Business Builders | , ,

Being a good financial advisor requires mastery of a wide range of technical skills. Being a great financial advisor requires having skills as a counselor and psychologist. Being an outstanding financial advisor requires developing your skills as a teacher and coach. Here’s why.

The job of a financial advisor is to help each client get from Point A (where they are today) to Point B (where they want/need to be at some point in the future). The question is always how to maximize the chance that the client will arrive safely and securely at Point B.

But what should you do when there is a significant gap between a client’s need to take risk and their comfort in doing so?

Here’s the dilemma. Say you have a client that has done a poor job of saving over the years.  The client has no choice but to be aggressive in their investment strategy if he is to have any hope of meeting his minimum acceptable return goals. But what if his tolerance for risk is very low?  Do you ignore the client’s discomfort with risk-taking and hope he doesn’t spin off the track when his aggressive portfolio hits a patch of volatility? Or do you dial down the portfolio in favor of a smoother ride, thus condemning him to a future sub-standard lifestyle?
 
Actually, this is a false dilemma. It assumes that the client’s risk tolerance is a fixed feature like the nose on his face. This is simply not true. Soldiers learn to fight with bullets whizzing by their heads. Athletes learn to maintain their focus in the midst of chaos. Clients can be taught to better weather the inevitable storms they will encounter. Education and coaching is the key.

We all should have had a course in school about the basics of investing, but most of us never did. As a result, most clients do not have a useful frame of reference for interpreting events they experience as investors and are woefully ill-equipped to make good investment decisions. They can be skittish and unpredictable because they do not understand their environment.
  
Being a good investor requires a fundamental knowledge of the investment world and a solid frame of reference. Exhorting clients to “think long-term” and “stay the course” is not education, it’s sloganeering. Clients need to know what to expect and why things happen the way they do.

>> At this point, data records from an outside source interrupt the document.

| Cl | 1 | 2.331 | 17.372 | 41.839 | 79.116 | 88 | 3.25 | 0.83 |
| Cl | 1 | 2.308 | 17.032 | 41.720 | 79.055 | 85 | 3.12 | 0.80 |
| Cl | 1 | 2.308 | 16.768 | 41.693 | 79.042 | 84 | 3.09 | 0.79 |
| Cl | 1 | 2.339 | 17.033 | 41.704 | 79.046 | 84 | 3.11 | 0.79 |
| Bi | 1 | 2.661 | 8.091 | 39.656 | 78.001 | 148 | 0.16 | 0.04 |
| Bi | 1 | 2.673 | 8.161 | 39.673 | 78.011 | 151 | 0.16 | 0.04 |
| Bi | 1 | 2.631 | 8.063 | 39.652 | 78.000 | 148 | 0.16 | 0.04 |
| Bi | 1 | 2.653 | 8.067 | 39.659 | 78.003 | 149 | 0.16 | 0.04 |

### Limits

As a test, six supercells were drawn from the harmonic phonons' own distribution of displacements, with zero-point motion. This is the rms force that the harmonic constants miss in them, as a share of the whole, at the first of 100, 300 and 600 K where it passes 40%. The test's supercell is smaller than the phonons', and has harmonic constants of its own. A large share need not shift an element's mean frequency much.

| T (K) | All atoms of ordering F1-3 | Al | Cl | Bi |
| --- | --- | --- | --- | --- |
| 600 | 39% | 42% | 38% | 44% |

| T (K) | All atoms of ordering F1-28 | Al | Bi | Cl |
| --- | --- | --- | --- | --- |
| 600 | 40% | 43% | 40% | 39% |

The motion is harmonic, so the peaks are symmetric. These values have no error bar of their own. With the force constants interpolated between the supercell's own wave vectors, ordering F1-28 has imaginary modes down to 0.10i THz, which are left out of any sum that meets them. At q = (1/14, −1/14, −1/14) in the conventional cell's reciprocal axes, interpolation gives 0.10i THz, and a supercell that holds that wave vector gives 0.11 THz. So that mode is an artefact of the interpolation. For Bi in ordering F1-3 44% of the rms force isn't harmonic at 600 K, so that element's motion is rough from there. In ordering F1-28 40% of the rms force at 600 K isn't harmonic, so its values at that temperature and above are rough. No separate long-range electric term is added to the phonons, so the splitting of longitudinal from transverse optical modes is missing at Γ and rough near it.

Providing this level of education and coaching requires thought, planning and a proactive approach. But like soldiers and athletes, clients can be trained to be better, more confident investors. The effort required pays dividends for advisors and their clients. A client who has been taught what to do and why before a storm blows in is more likely to act appropriately in the midst of the tumult.
       
If you want your clients to make it successfully from Point A to Point B, you should put as much time into teaching them about the journey as you do developing financial plans and investment solutions for them.